A Standard Identity

If the US federal government has its way, transportation workers will soon be carrying more than cargo — they'll also have to tote new identity cards. The Transportation Safety Administration (TSA) is about to begin testing what it calls a Transportation Worker Identity Credential (TWIC), a card that the TSA wants every employee in the transportation industry — from truckers and airport baggage loaders to dock workers — to carry. The cards may contain personal information and biometric finger- print data that will make them difficult to forge or use if stolen. The TWIC is meant to replace the various methods of identification used by individual ports, says Robert Johnson, a TSA spokesman.

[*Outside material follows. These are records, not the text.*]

Simulation summary

## DyBiV2O8 [I-4m2, tetragonal]
r2SCAN meta-GGA results
net spin moment: 0.4 μB per atom

## FePd8CuNi [Cm]
r2SCAN meta-GGA results
net spin moment: 0.6 μB per atom

## Rb2RuI6(111) surface [Fm-3m, cubic], 19.1 Å thick film
WC results
net spin moment: 0.2 μB per atom

## TiNbO4(100) surface [Pmma, orthorhombic], 7.8 Å thick film
HSE06 hybrid DFT results
net spin moment: 0.2 μB per atom

## NpPd2Ge2(100) surface [I4/mmm, tetragonal], 8.2 Å thick film
HSE06 hybrid DFT results
net spin moment: 0.9 μB per atom

## FeIr2Pd [R3m], (11-20) surface, 6.7 Å film
r2SCAN meta-GGA results
net spin moment: 0.8 μB per atom

## Co4Ni [Immm], (001) surface, 18.3 Å film
HSE06 hybrid DFT results
net spin moment: 1.7 μB per atom

## Mn2Rh3Sb [P-3m1], (10-10) surface, 7.5 Å film
DFT (PBEsol) results
net spin moment: 1.4 μB per atom

## CrIrAl2(110) surface [Fm-3m, cubic], 4.2 Å thick film
BEEF-vdW results
net spin moment: 1.0 μB per atom

## BaFeSi3, (100) film, about 8 Å thick (on the ordered crystal's own axes)
r2SCAN meta-GGA results
net spin moment: 0.5 μB per atom

## PtNiO2(11-20) surface [R-3m, rhombohedral], 4.3 Å thick film
HSE06 hybrid DFT results
remark: not the ground state
net spin moment: 0.3 μB per atom

## TbHO2 [P21/m, monoclinic]
HSE06 hybrid DFT results
net spin moment: 1.5 μB per atom

## TiTaO4, film with its surfaces parallel to the (010) planes, roughly 11 angstroms thick, using the ordered phase's crystallographic axes, outermost oxygen atoms replaced by selenium
r2SCAN meta-GGA results
net spin moment: 0.2 μB per atom

## Zr4CoAg [P4/mmm, tetragonal]
HSE12s results
net spin moment: 0.2 μB per atom

## C14 HfFe2(10-10) surface [P63/mmc, hexagonal], 12.6 Å thick film
r2SCAN meta-GGA results
net spin moment: 1.3 μB per atom

## TiHg [P4/mmm], (101) surface, 14.4 Å film
DFT (PBEsol) results
remark: doubtful
net spin moment: 0.2 μB per atom

## K2RhF6 [P-3m1]
HSE06 hybrid DFT results
net spin moment: 0.1 μB per atom

## MnFe3PtNi3(110) surface [P4mm, tetragonal], 7.3 Å thick film
DFT (PBEsol) results
net spin moment: 1.8 μB per atom

## Sc2RuSn, film with its surfaces parallel to the (110) planes, roughly 9 angstroms thick, using the ordered phase's crystallographic axes, outermost ruthenium atoms replaced by iron
DFT (PBEsol) results
net spin moment: 0.1 μB per atom

## ZrNi5Pt3 [Imm2, orthorhombic]
r2SCAN meta-GGA results
net spin moment: 0.4 μB per atom

## Mn2Ni4Zn3(001) surface [C2/m, monoclinic], 22.1 Å thick film
HISS results
net spin moment: 1.1 μB per atom

## NiAu [P4/nmm], (101) surface, 10.4 Å film
HSE06 hybrid DFT results
remark: doubtful: the cells may be in different spin or electronic states, so their differences needn't come from the stated change
net spin moment: 0.5 μB per atom

## NbMnRuIr(110) surface [F-43m, cubic], 8.7 Å thick film
vdW-DF results
net spin moment: 1.0 μB per atom

## Cu2MnGeS4 [Fmm2, orthorhombic]
optPBE-vdW results
net spin moment: 0.6 μB per atom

This summer the TSA plans to test a variety of cards at the Port of Los Angeles in Long Beach, California, and the ports of Philadelphia and Wilmington, Delaware. If the testing goes well, the cards could go nationwide as early as next year, says Johnson.

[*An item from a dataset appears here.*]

{"formula": "hydroxylated (101) face of α-cristobalite (SiO2) bearing 4.9 Q³ silanols per nm²", "case": "etch step (*O)3Si(NH2) + HF(g) + H2O(g) → (*O)3SiF + H2O(g) + NH3(g) (HF replacing NH2, with H2O as the proton's relay), cell area 1.63 nm²", "xc": "r2SCAN+rVV10", "newly formed Si–F bond distance in the product state [Å]": 1.57}
{"formula": "silicon (100)-(2×1) with a single hydrogen on each dimer atom", "case": "etch step (*Ge)(*Si)(*SiH)SiF + HF(g) → (*Si)(*SiH)SiF2 + *GeH (HF breaking the Si-Ge back bond; Ge in place of one of the site's Si neighbours), 1.18 nm² supercell", "xc": "r2SCAN+rVV10", "d(Si–F) of the new bond in the product [Å]": 1.60, "d(Ge–H) of the new bond in the product [Å]": 1.54}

Computed values

the gas-phase dissociative electron attachment e⁻ + AlH2(NHtBu) → AlH(NHtBu) + H⁻ was studied in CCSD(T)//ωB97X-D3(BJ) (remark: not checked against measurements), where its thermochemical threshold at 0 K equals 2.92 eV. Ta(NtBu)(NEt2)3 adsorbed on amorphous InGaZnO4 with 6.9 OH per nm² (coverage 0.43 per nm², intact) was studied in rev-vdW-DF2//r2SCAN+rVV10 (remark: not checked against measurements; one small patch, and a learned potential made the glass; the surface is metastable, as it has a lower form; a bond of the surface opens), where its binding energy to the surface (negative if bound) equals -1.29 eV. The Pd_{Zr} defect in polar orthorhombic ZrO2 was studied in DD-RSH-CAM, where its PL FWHM (300 K, electron capture, initial charge -1) equals 0.82 eV. Bis(cyclopentadienyl)dimethylhafnium adsorbed on β-Si3N4(0001) surface terminated with 6.0 OH nm⁻² and 6.0 NH nm⁻² (1.50 nm² cell) was studied in transition-state theory on ωB97M-V//r2SCAN+rVV10 (remark: not checked against measurements; the slab has a lower form), where its Arrhenius activation energy for molecular desorption (250 °C) equals 0.65 eV, its 150 °C rate constant for desorption as the intact molecule, as log10(k/s⁻¹) equals 9.8, its 250 °C rate constant for desorption as the intact molecule, as log10(k/s⁻¹) equals 11.3, its 350 °C rate constant for desorption as the intact molecule, as log10(k/s⁻¹) equals 12.3 and its 450 °C rate constant for desorption as the intact molecule, as log10(k/s⁻¹) equals 13.0. MoCl5 adsorbed on a full inhibitor layer of aniline (bound by aniline → C6H6N* + H*; 4.5 per nm²), less one molecule per cell, on clean (001) surface of C54-type TiSi2 (1.57 nm² cell) was studied in r2SCAN+rVV10 (remark: not checked against measurements; the slab has a lower form), where its non-dissociative adsorption energy (negative if bound) equals -2.42 eV. Within r2SCAN+rVV10, the reaction Br(g) → Br(surface) on Mo(110) surface carrying 7.2 adsorbed bromine atoms per nm², with no termination before adsorption (0.84 nm² cell) (remark: this method missed its lab check) is found to have an avg. reaction energy, zero to current coverage of -4.04 eV. An O atom (of a hydroxyl; neighbours Zn at 1.92 Å (which has 4 O), In at 2.18 Å (5 O); H at 0.990 Å; 0.99 Å from the defect) at interstitial H (charge +1; as a hydroxyl; nearest metals Zn at 2.4 Å, In at 2.5 Å, Ga at 2.5 Å, Ga at 2.5 Å and Zn at 2.6 Å) in amorphous In-Ga-Zn oxide (In:Ga:Zn = 2:1:2) (1 eV broadening, energy scale calibrated to ZnO's measured peak) was studied in r2SCAN with half a core hole (remark: such values missed their lab check; a learned potential made the glass), where its E_onset (O K-edge, σ = 0.25 Mb) equals 533.78 eV, its E_centroid (O K-edge XAS, 528–548 eV) equals 539.84 eV and its O K-edge absorption peak energy (single peak) equals 539.2 eV. the reaction SiHN(C(CH3)(NCH3))(CH3)* → Me-amd* + SiH* on Ru(10-11) (Me-amd: N,N'-dimethylacetamidinate) was studied in harmonic transition-state theory on rev-vdW-DF2 (remark: this method missed its lab check on barriers), where its log10(k_f/s⁻¹) at 200 °C equals 9.2, its log10(k_f/s⁻¹) at 300 °C equals 9.9, its log10(k_f/s⁻¹) at 400 °C equals 10.3 and its log₁₀(k_−1/s⁻¹), reverse step, per site with θ = 1 for each reacting adsorbate, T = 300 °C equals 4.5. Within r2SCAN meta-GGA, the CsCl-type RuAl Σ3 (112)[1-10] symmetric tilt boundary with Ag replacing Al (2.29 solute atoms per nm²) (remark: a lower, rearranged form isn't counted) is found to have a shortest Ag–Al interatomic distance of 2.55 Å, a shortest Ag–Ru interatomic distance of 2.64 Å, a Bader charge q_B of the Ag impurity of -0.42 e and an expansion normal to the boundary relative to the clean boundary of 0.03 Å. Li and Hf co-doped wurtzite GaN (4.17% and 8.33% of cation sites, respectively) (stress-free, one quasi-random Ga42Hf4Li2N48 cell) was studied in DFT-LDA (remark: the same calculation in HSE06 missed its lab check), where its calculated bandgap energy (counting any defect levels) equals 1.7 eV. S substituting for Al at the coincidence interface of Al3Sc(111) with Ti(0001) (one solute atom per 0.87 nm², matched at 1:4 surface cells, rotated by 0°, Ti strained by -1.6% and -1.6%) was studied in r2SCAN meta-GGA (remark: this method missed its lab check; an idealized interface, with no sites tried inside the Ti; the conductor would break within itself first), where its Rice-Wang strengthening energy per solute atom (positive = strengthening, negative = embrittling), solute remaining on the Al3Sc surface equals -0.49 eV and its change in interfacial work of separation ΔW_sep per area, solute on the Al3Sc side after fracture equals -0.09 J m-2. Within r2SCAN meta-GGA, S substituting for Ir at the Σ3 (111)[1-10] symmetric tilt grain boundary in CsCl-type IrAl (most stable site, one solute atom per 0.62 nm²) is found to have a shortest S-Al distance from the solute of 2.26 Å, a shortest S-Ir distance from the solute of 2.29 Å, a Bader charge of the sulfur solute of -1.35 e and a V_Voronoi of the S solute of 16.3 Å³. Within r2SCAN meta-GGA, ZnO in the wurtzite structure ((0001) film at +2% biaxial strain) (remark: not checked against measurements) is found to have a longitudinal sound velocity v_33^D of 6.09 km s⁻¹. Within optB88-vdW//rev-vdW-DF2, the surface reaction NH_ad → H_ad + N_ad on Rh(111) in the presence of 4.0 preadsorbed C per nm² (1.01 nm² cell) (remark: the same calculation in rev-vdW-DF2 missed its lab check on clean surfaces' barriers) is found to have a reverse barrier referenced to the products adsorbed separately of 0.85 eV and a transition-state energy relative to that on the clean surface, both referenced to the gas phase of 0.35 eV. Within HSE06 hybrid DFT, the Va_{In} defect in bixbyite In2O3 (charge 0, spin 1/2, on the In site with 6 O at a mean 2.19 Å, about C2 symmetry, nucleus: In with 5 O at 2.09 to 2.19 Å, 2.51 Å from the atom with the most spin, mean of 2 alike) is found to have an e²Qq/h of ¹¹⁵In of 294 MHz, a η of 0.21, a Voronoi atomic spin population ρ of -0.001 electrons, a spin-up minus spin-down s occupation in the atom's PAW sphere of -0.001 electrons, a p-orbital spin population in the atom's PAW sphere of -0.001 electrons and a d contribution to the site's PAW-sphere spin magnetisation of 0.001 electrons. Within r2SCAN+rVV10//rev-vdW-DF2, *CH2CHCHO → *CHCHCHO + *H over Cu(111) (remark: not checked against measurements) is found to have a reaction energy with each species adsorbed separately of 0.53 eV.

Identity cards have emerged as a hot-button issue in the shipping industry. Some opponents fear the TWIC is the first step toward a national ID card, while others are opposed to anyone having a database of personal information. At least one company, the Liberian International Ship and Corporate Registry (LISCR), has instituted its own biometric ID card in advance of the TSA mandate. LISCR, based in Vienna, Virginia., functions like a registry of motor vehicles for 2000 cargo and luxury vessels. It sees its cards as a way to improve maritime identification practices and as a tool in the fight against terrorism, says Scott Bergeron, chief operating officer of LISCR. Like the TSA's cards, LISCR's IDs will use biometric fingerprint data, as well as digitised photographs of the cardholder and encoded personal information. LISCR is testing the cards with 2000 of its individual members and hopes to roll the IDs out to all of them by the end of 2003.